Recently we inquired about the role big data plays in marketing. The answers were mixed. Most everyone agrees that big data can definitely impact the customer experience and customer loyalty, but not everyone understands how to make it happen. While best practices can help, like a lot of things, successfully implementing customer analytics is a leadership issue.
Customer Analytics & the CMO
In his new book Revenue and the CMO: How Marketing Will Impact Revenue Through Big Data and Social Selling Glenn Gow says that "arm[ing] your sales force with a deep understanding of your buyers—what they know, what they care about, how they perceive your company and your products, and what they need" is the responsibility of the marketing department, specifically the Chief Marketing Officer.
The first part of Gow's book reads like a novel. He sets the scene nicely, introducing us to two key rivals within an organization — the VP of Sales and the CMO. Sound familiar? If so, you'll definitely relate to the challenges they face — specifically how they can work together. It's a chicken and egg situation, at best. What comes first — sales or marketing data? The two are mutually exclusive, because without accurate information about the buyer's journey, sales teams don't know who to target and what messages to use. But if you're waiting for your sales teams to acknowledge what they don't know — think again. Conversely, marketing teams can collect all the data they want, but if it's not getting shared with the right people, their efforts are worthless.
The scenario that Gow sets up in the first part is effective in outlining the issues and the path forward, which are explained in the second part of the book.
Action Analytics Requires a Strong Partnership
Though putting analytics into action requires understanding the role of social in the buyer's journey, not to mention the types of information you'll need to collect and research, a big part is working together. Gow writes:
By joining forces, providing the data sales teams need to truly understand your buyers, and guiding them to use social selling effectively, you can make the difference that brings in more sales.

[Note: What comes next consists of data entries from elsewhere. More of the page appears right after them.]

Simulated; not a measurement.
{"formula": "TlZnSbCl6", "space_group": "P312", "property": "refractive index and optical absorption", "method": {"name": "r²SCAN+rVV10 by independent particles, moved to HSE06's gap, without excitons, local fields, phonons or spin–orbit coupling", "program": "dft", "known_error": "In our tests on 54 crystals with direct gaps over 1.2 eV, it missed the refractive index measured below the gap by 3% on average, while Abbe numbers were about a quarter too high, and absorption near the edge was often only half the measured."}, "notes": ["If p, d or f levels of Tl and Sb form a band edge, spin–orbit coupling mixes them, which can shrink the spread between polarisations.", "The onsets share the error of HSE06's gap. In our tests on ten halides of Tl or Pb, HSE06 without spin–orbit coupling missed the measured gap by 0.3 eV on average, either way.", "In our tests on five halides of Tl or Pb, HSE06's gap with the coupling was 0.4 to 1.0 eV narrower than the measured one.", "The remaining notes are on the crystal's structure and ground state.", "Without spin–orbit coupling, the gap in r²SCAN+rVV10 of a halide of Tl or Pb is typically about 10% too narrow.", "With spin–orbit coupling a gap in r²SCAN+rVV10 is usually too narrow, so it needn't be nearer the real one than the gap without."], "caution": "Some of these results are doubtful; see the notes after them.", "values": {"refractive_index_at_long_wavelengths": 2.02, "electronic_permittivity": 4.06, "refractive_index_at_589_nm": 2.1, "refractive_index_at_589_nm_by_polarisation": {"across c": 2.11, "along c": 2.09}, "birefringence_at_long_wavelengths": 0.023, "birefringence_at_589_nm": 0.022, "abbe_number": 16, "onset_of_direct_absorption_at_1_per_μm_eV": 3.86, "onset_above_band_gap_eV": 0.05, "onset_of_direct_absorption_at_10_per_μm_eV": 4.06, "direct_absorption_at_589_nm_per_μm": 0, "efficiency_of_an_ideal_solar_cell_0.5_μm_thick_by_direct_absorption_percent": 0.1}, "structure": {"cell": {"a": 6.657, "c": 6.818}, "sites": [["Tl", "1a", 0, 0, 0], ["Zn", "1d", "1/3", "2/3", 0.5], ["Sb", "1f", "2/3", "1/3", 0.5], ["Cl", "6l", 0.0225, 0.3821, 0.2858]], "relaxed_in": "r²SCAN+rVV10", "starting_structure": "a calculated one from the Alexandria database"}, "ground_state": {"method": "r²SCAN+rVV10", "program": "dft", "energy_above_hull_meV_per_atom": 61, "magnetic_order": "none"}, "notes_on_the_results": {"notes": ["Every transition is moved up by 0.50 eV, which makes the least direct gap 3.83 eV, as in HSE06. That is also its band gap, to within 0.02 eV.", "The transition across r²SCAN+rVV10's least direct gap, at Γ, is allowed: its Kane energy 2|p|²/m is 1.28 eV, as a mean over polarisations (0.00 across c and 3.8 along c).", "Some polarisation reaches 1 per μm at 3.83 eV, and at 3.99 eV all of them do, a spread of 0.16 eV. By axis, it is first reached at 3.99 eV across c and 3.83 eV along c.", "Up to 11 eV, the mean ε₂, smoothed by 0.1 eV, has peaks of 5.3 at 4.7 eV and 6.6 at 6.6 eV.", "Spin–orbit coupling, which is left out, narrows the least direct gap by 0.12 eV, and may move the onsets by as much."]}, "run_times": {"this_property": ["HSE06 single point with band energies (9 atoms, 3×3×3 k-mesh, bands at 5 k-points): 32 s on 16 vCPUs (Intel Xeon).", "r²SCAN+rVV10 single point with independent-particle optics (9 atoms, 81 k-points, 88 bands, k·p interpolation between the k-points): 70 s on 4 vCPUs (Intel Xeon).", "r²SCAN+rVV10 single point with independent-particle optics (9 atoms, 81 k-points, 1 k-point for the optics, 20 empty bands): 48 s on 4 vCPUs (Intel Xeon).", "Together these used 16 vCPU-minutes."]}}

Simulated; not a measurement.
{"formula": "Rb2Mn(SO4)F3", "space_group": "P2_1/c", "property": "Bader charges", "method": {"name": "r²SCAN+U (U = 1.7 eV on Mn), with Bader's analysis of the density", "program": "our DFT code", "known_error": "In our tests on over 100 crystals, our DFT code's and VASP's mean charges of an element differed by 0.01 e in the median, and by about 0.3 e at most, in perchlorates, where our DFT code's match a calculation with all the electrons."}, "notes": ["Sites are numbered by element in the order of the structure's list, and are given only where an element's atoms differ by 0.05 e or more.", "A Bader charge is not an oxidation state: in a salt it's usually smaller, and in an alloy it also counts how the atoms share the space.", "Our own script averages the atoms' charges, and gives any maximum of the density on a bond between two like atoms of a non-metal or metalloid to those atoms.", "The remaining notes are on the crystal's structure and ground state.", "In our tests on oxides, the gap in r²SCAN with a U missed measured ones by 0.5 eV on average, and was about as often too wide as too narrow.", "r²SCAN+U can choose the wrong magnetic order, or give one to a crystal that really has none."], "values": {"mean_charges_e": {"Rb": 0.92, "Mn": 2.01, "S": 4.06, "O": -1.42, "F": -0.75}, "charges_of_unlike_sites_e": {"O1": -1.43, "O2": -1.43, "O3": -1.44, "O4": -1.38}, "mean_basin_volumes_Å3": {"Rb": 26.6, "Mn": 7.7, "S": 3.6, "O": 17.0, "F": 15.4}}, "structure": {"cell": {"a": 7.322, "b": 11.139, "c": 8.813, "beta": 92.64}, "sites": [["Rb", "4e", 0.1967, 0.19, 0.3267], ["Rb", "4e", 0.2961, 0.6897, 0.8222], ["Mn", "2a", 0, 0, 0], ["Mn", "2b", 0.5, 0, 0], ["S", "4e", 0.2502, 0.0013, 0.6957], ["O", "4e", 0.106, 0.0561, 0.788], ["O", "4e", 0.175, 0.5971, 0.103], ["O", "4e", 0.3353, 0.0953, 0.6076], ["O", "4e", 0.394, 0.5552, 0.3043], ["F", "4e", 0.0274, 0.6587, 0.455], ["F", "4e", 0.239, 0.0036, 0.1011], ["F", "4e", 0.4793, 0.1583, 0.9448]], "relaxed_in": "r²SCAN+U (U = 1.7 eV on Mn)", "starting_structure": "a measured one from the Crystallography Open Database"}, "ground_state": {"method": "r²SCAN+U", "program": "our DFT code", "energy_above_hull_meV_per_atom": 0, "magnetic_order": "antiferromagnetic"}, "run_times": {"this_property": ["Our DFT code, r²SCAN+U single point with Bader charges (44 atoms, 60 k-points, spin-polarised): 2.2 min on 16 vCPUs (AMD EPYC)."]}}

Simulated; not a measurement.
{"formula": "SrC8", "space_group": "Fddd", "property": "relaxed structure and formation energy", "method": {"name": "r²SCAN", "program": "dft", "known_error": "On alloys and other crystals with few anions or none in our tests, it missed measured formation enthalpies by 0.05 eV per atom and volumes by 1.5% on average. Its competing phases and elements may have used any of our builds. Put on one zero, their energies agreed within 0.13 meV per atom in nine of ten, but about one magnetic run in fifty ended in another state."}, "notes": ["A learned potential took the relaxation's first steps, and DFT finished it. No distortion of lower symmetry was looked for, except any that an order of spins or orbitals brings, so the crystal may be unstable against one.", "The hull is built from a list of measured and predicted phases of these elements, in the same method. Most of those were relaxed by a learned potential and then loosely by DFT, which in a few left the potential's cell as it was.", "The states at the Fermi level are averaged over about 0.1 eV.", "A label such as C1 counts that element's sites, in the structure's order.", "Our list of phases has no other structure of this formula, so none was compared."], "values": {"formation_energy_eV_per_atom": -0.061, "energy_above_hull_meV_per_atom": 2, "cohesive_energy_eV_per_atom": 7.03, "band_gap_eV": 0.0, "states_at_fermi_level_per_eV_per_atom": 0.19, "unenhanced_sommerfeld_coefficient_mJ_per_K2_per_mol_of_atoms": 0.44, "density_g_per_cm3": 2.97, "volume_Å3_per_atom": 11.41, "magnetic_order": "none", "dimensions_of_bonding": 3, "is_polar": false, "nearest_neighbours_Å": {"C–C": 1.43, "Sr–C": 2.79}, "neighbours": {"Sr": "12 C (8 at 2.79 and 4 at 2.84 Å)", "C1": "3 C (1 at 1.43 and 2 at 1.44 Å) and 1 Sr at 2.84 Å", "C2": "3 C at 1.44 Å and 2 Sr at 2.79 Å"}, "lowest_mixture_of_other_formulas": [{"formula": "SrC6", "space_group": "P6_3/mmc", "share_of_atoms": 0.778, "formation_energy_eV_per_atom": -0.081, "structure_is_from": "the Materials Project"}, {"formula": "C", "share_of_atoms": 0.222}], "energy_above_that_mixture_meV_per_atom": 2}, "structure": {"origin_choice": 2, "cell": {"a": 4.975, "b": 8.622, "c": 19.15}, "sites": [["Sr", "8a", 0.125, 0.125, 0.125], ["C", "32h", 0.1243, 0.2914, 0.7474], ["C", "32h", 0.1244, 0.2918, 1]], "relaxed_in": "r²SCAN", "before_relaxation": {"source": "a calculated one from the Open Quantum Materials Database", "space_group": "Fddd", "origin_choice": 2, "cell": {"a": 4.991, "b": 8.65, "c": 19.048}, "sites": [["Sr", "8a", 0.125, 0.125, 0.125], ["C", "32h", 0.1243, 0.2915, 0.7475], ["C", "32h", 0.1243, 0.2919, 1]]}}, "notes_on_the_results": {"notes": ["Through its 12 C, Sr shares edges with 4 Sr.", "The formation energy is relative to fcc Sr (ferromagnetic in r²SCAN, unlike the real metal; the moments lower that metal by about 8 meV per Sr atom) and graphite.", "The relaxed crystal is itself among the listed phases, one from OQMD.", "No moments survive from a start with parallel spins.", "Its electrons could fill whole bands, but these overlap the next by at least 1.63 eV."]}, "run_times": {"relaxation_and_ground_state": ["The learned potential PET-MAD, first guess at the structure, which DFT may not use (18 atoms): 13 s on 4 vCPUs (AMD EPYC).", "r²SCAN single point, 2 runs (18 atoms): 12 s (48 k-points, spin-polarised) and 12 s (160 k-points, light settings) on 4 vCPUs (AMD EPYC).", "r²SCAN single point, 2 runs (18 atoms): 8 s (160 k-points, spin-polarised, light settings) and 10 s (480 k-points) on 16 vCPUs (AMD EPYC).", "r²SCAN relaxation, 2 runs (18 atoms): 13 s (243 k-points, 6 steps) and 19 s (480 k-points, 5 steps) on 16 vCPUs (AMD EPYC).", "r²SCAN single point with band energies (18 atoms, 240 k-points, bands at 229 k-points): 16 s on 16 vCPUs (AMD EPYC).", "Together these used 20 vCPU-minutes."]}}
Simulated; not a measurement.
{"formula": "Na2Ga2GeS6", "space_group": "Fdd2", "property": "relaxed structure and ground state", "method": {"name": "vdW-DF-cx", "program": "VASP 6.6.1", "in_general": "The crystal is relaxed with density functional theory in VASP, a plane-wave PAW code, using vdW-DF-cx, a nonlocal van der Waals functional, with spin. DFT starts from a learned potential's guess (PET-MAD or PET-OMat) where that lies near the starting structure, and from the starting structure too where the guess goes far. A few collinear magnetic orders are tried wherever a moment survives, and the relaxation keeps the starting symmetry unless such an order lowers it. All this is at 0 K, for perfectly ordered crystals, without zero-point energy, spin–orbit coupling or a Hubbard U. VASP gives the energies, forces and stresses, and our own optimiser moves the atoms and the cell, with the stress corrected for the finite cutoff."}, "structure": {"cell": {"a": 12.625, "b": 22.423, "c": 7.286}, "sites": [["Na", "16b", 0.0835, 0.2042, 0], ["Ga", "16b", 0.11, 0.1167, 0.5362], ["Ge", "8a", 0, 0, 0.2479], ["S", "16b", 0.0458, 0.4228, 0.5742], ["S", "16b", 0.0626, 0.3587, 0.0695], ["S", "16b", 0.1105, 0.2716, 0.6738]], "relaxed_in": "vdW-DF-cx", "starting_structure": "a measured one from the Crystallography Open Database", "before_relaxation": {"space_group": "Fdd2", "cell": {"a": 12.405, "b": 22.73, "c": 7.274}, "sites": [["Na", "16b", 0.0814, 0.2052, 0], ["Ga", "16b", 0.1151, 0.1153, 0.5307], ["Ge", "8a", 0, 0, 0.259], ["S", "16b", 0.0478, 0.4241, 0.5792], ["S", "16b", 0.0608, 0.3635, 0.0667], ["S", "16b", 0.1069, 0.2725, 0.6837]]}}, "values": {"volume_Å3_per_atom": 23.44, "density_g_per_cm3": 2.9, "formation_energy_eV_per_atom": -0.843, "band_gap_eV": 2.68, "least_direct_gap_eV": 2.68, "magnetic_order": "none"}, "measured": ["Measured at an unlisted temperature: a = 12.405 Å, b = 22.730 Å and c = 7.274 Å (Yohannan and Vidyasagar, Journal of Solid State Chemistry, 2016; COD 1561497). The relaxed volume is 0.6% larger. In the measured cell, the relaxed fractional coordinates put every atom within 0.12 Å of its measured place."], "notes_on_the_results": {"notes": ["Relaxed Na₂Ga₂GeS₆: space group Fdd2, 22 atoms in the primitive cell, 23.44 Å³ per atom, 2.90 g/cm³", "Neighbours: Na has 6 S (4 at 2.81 to 2.90 and 2 at 3.33 to 3.51 Å) [1 more S at 3.90 Å]. Ga has 4 S at 2.26 to 2.32 Å [GaS₄ tetrahedron, angles 100 to 116°]. Ge has 4 S (2 at 2.22 and 2 at 2.23 Å) [GeS₄ tetrahedron]. S1 has 1 Ge at 2.22 Å, 1 Ga at 2.32 Å (Ge–S–Ga 100°) and 2 Na at 2.90 and 3.33 Å. S2 has 2 Ga at 2.26 and 2.29 Å (107° apart) and 2 Na at 2.84 and 3.51 Å. S3 has 1 Ge at 2.23 Å, 1 Ga at 2.31 Å (Ge–S–Ga 106°) and 2 Na at 2.81 and 2.84 Å. The shortest Ga–Ge distance is 3.48 Å, Ga–Ga 3.66 Å and Na–Ga 3.85 Å.", "Formation energy: −0.843 eV per atom, from bcc Na (space group Im-3m), α-Ga (space group Cmce), Ge (space group Fd-3m) and orthorhombic S₈ (space group Fddd).", "Magnetism: no moments survive from a start with parallel spins.", "Band gap (vdW-DF-cx): 2.68 eV, direct, at Γ."]}, "run_times": {"this_calculation": ["VASP, vdW-DF-cx single point, 2 runs (22 atoms): 94 s (15 k-points, spin-polarised, light settings) and 2.2 min (48 k-points) on 32 vCPUs (AMD EPYC).", "The learned potential PET-OMat, finite-difference Hessian to precondition DFT's relaxation (22 atoms): 15 s on 4 vCPUs (Intel Xeon).", "VASP, vdW-DF-cx relaxation (22 atoms, 15 k-points, 3 steps): 3.1 min on 32 vCPUs (AMD EPYC).", "VASP, vdW-DF-cx single point with band energies (22 atoms, 20 k-points, bands at 31 k-points): 2.4 min on 32 vCPUs (Intel Xeon).", "Together these used 5.0 vCPU-hours."]}}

If it seems obvious, just ask yourself how well your company's sales and marketings teams share information.
What is perhaps the most effective part of the Revenue and the CMO is the six-step plan Gow outlines that shows how to pilot a social selling initiative. Everything from selecting the sales representatives who will be a part of the program to choosing the metrics are covered in a way that is straightforward and practical.
CMOs have a big responsibility. They need to know how to collect the right information as well as how to get that information to the right people within their organization. Without it, sales teams can do their best, but may wind up spinning their wheels. CMOs are like goalies — they only get the credit (or rather, the blame) when it doesn't work. When it does work, it's a team effort. But that's what big data is about.
As CMOs, it's easy to get down on yourself or blame others for not working smarter. Ultimately, however, if you're not finding ways to get people from both sales and marketing to work together better, you're part of the problem, not the solution. And that's not helping to generate revenue.